There are other vendor differences up and down the stack; for example, see also our new Data Cloud software discussions.  DVX has become something like a host-based scalable flash system integrated with one of the world’s leading cloud data management platforms directly for persistence.  But lets start with the core.

Separate is not equal

Open Convergence means clear definitions of node types of commodity systems to enable performance isolation.  The node types are configured differently to meet different goals.

The DVX has two: Compute Nodes (CN) and Data Nodes (DN).   The Compute Node is where performance happens. It writes to Data Nodes for persistence. Compute Node performance is isolated from other Compute Nodes, so when one is down for maintenance, it doesn’t affect the others.

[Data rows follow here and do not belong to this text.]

Calculated properties

At the DFT (PBE) level, Nb2TaHf3C6 (P-3m1) shows an electronic density of states near the Fermi level (within about 0.4 eV) of 0.296 states/eV per atom.
At the PBE+D3(BJ) level, the Sn_Hf defect (site 1 of 3) in Hf3SSe5 (P3m1) (1 out of 12) shows a cell length a of 3.719 Å, a c of 18.00 Å, a doped-site bond distance d_avg, averaged over the 6 nearest neighbours of 2.670 Å and a volume change per atom of 0.478 %.
At the optB88-vdW level, the (100) surface of TiNiGe2 (Pmn21) (3.9 Å film) shows a WF of 4.5 eV.
According to DFT (r2SCAN), the (010) surface of Pb4SnS5 (Immm) (8.7 Å film) has a conduction band minimum below the vacuum level of 3.4 eV.
According to DFT (PBEsol), a (100) slab of Pt3Se4Te2 (C2/m) (film thickness 6.7 Å) has a WF of 5.4 eV.
At the DFT (r2SCAN) level, GaInO3 (R3c) shows a cell volume per atom of 11 A^3/atom. In the lab, GaInO3 (P63/mmc) shows a volume of 11.42 Å³/atom (diffraction).
At the MS2 level, the neutral Vac_Cu defect in InCuSSe (Pmm2) (32-atom cell, chemical potentials of the pure elements) (remark: doubtful: it includes the strain energy of another functional's geometry) shows a formation energy of 0.3 eV.
At the r2SCAN+rVV10 level, a sheet of NbMoS4 (Cm) (2 layers) shows a WF of 6.2 eV.
At the DFT (PBE) level, a (100) slab of NiPdGe2 (Pmn2_1) (film thickness 3.5 Å) shows a WF of 4.8 eV.
At the DFT (PBEsol) level, a neutral Ti-on-Nb antisite in TiNb (Cmmm) (32-atom cell) shows an electronic density of states near the Fermi level (within about 0.4 eV) of 1.715 states/eV per atom.
According to DFT (PBEsol), N substituting for O (next to 2 Zr) in Pb2ZrTiO6 (Amm2) (16.7% N) has a total magnetization of the cell of 0.927 μB and a maximum spin magnetic moment on a single atom of 0.556 μB.
At the DFT (PBEsol) level, the neutral Vac_Hg defect in HgMgS2 (R3m) (28-atom supercell) (remark: doubtful: the moment doesn't fit the electron count, so bands are partly filled on this k-mesh) shows a theoretical maximum bandgap in the neighbourhood of the Fermi energy of 1.013 eV and a theoretical energy gap between occupied and unoccupied states of 0.000 eV.
At the DFT (r2SCAN) level, Mg2Ca2LiB3N6 (Fmmm) shows a ρ_calc of 2.646 g/cm^3, a mean nearest-neighbour distance of 1.697 Å, a cell length a of 6.856 Å, a lattice parameter b of 9.090 Å, a c of 10.16 Å and an average bond length from Ca to its 6 closest atoms of 2.574 Å.
According to DFT (r2SCAN), a (0001) slab of hexagonal Lu2O3 (film thickness 5.8 Å) (remark: doubtful: it includes the strain energy of another functional's geometry) has a surface energy of 1.0 J m-2.
According to DFT (PBE), Zr2Hf2N3 (R3m) has an electronic density of states near the Fermi level (within about 0.2 eV) of 0.653 states/eV per atom.
At the DFT (PBEsol) level, a slab model of the (11-20) surface of Ga2NAs (film thickness ~7 Å, plane indexed on the ordered lattice) shows a cell length a of 6.027 Å, a lattice parameter b of 6.184 Å, a mean nearest-neighbour distance of 2.031 Å and a distance between the outermost atomic planes of 6.645 Å.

The Compute Node is where performance happens.  Erasure coding for the Data Node, dedupe, compression, encryption, flash reads, etc. happen on the Compute Node so performance scales with workload.

Data Nodes just persist data and coordinate, so they have redundant hardware, batteries for RAM power protection, etc.; commodity, but configured for a specific role.  The minimum DVX configuration is 1 Data Node and 1 Compute Node.

In HCI, all hosts can write to all hosts in the cluster.  In DVX, it’s just 2 points: a Compute Node writes to a Data Node.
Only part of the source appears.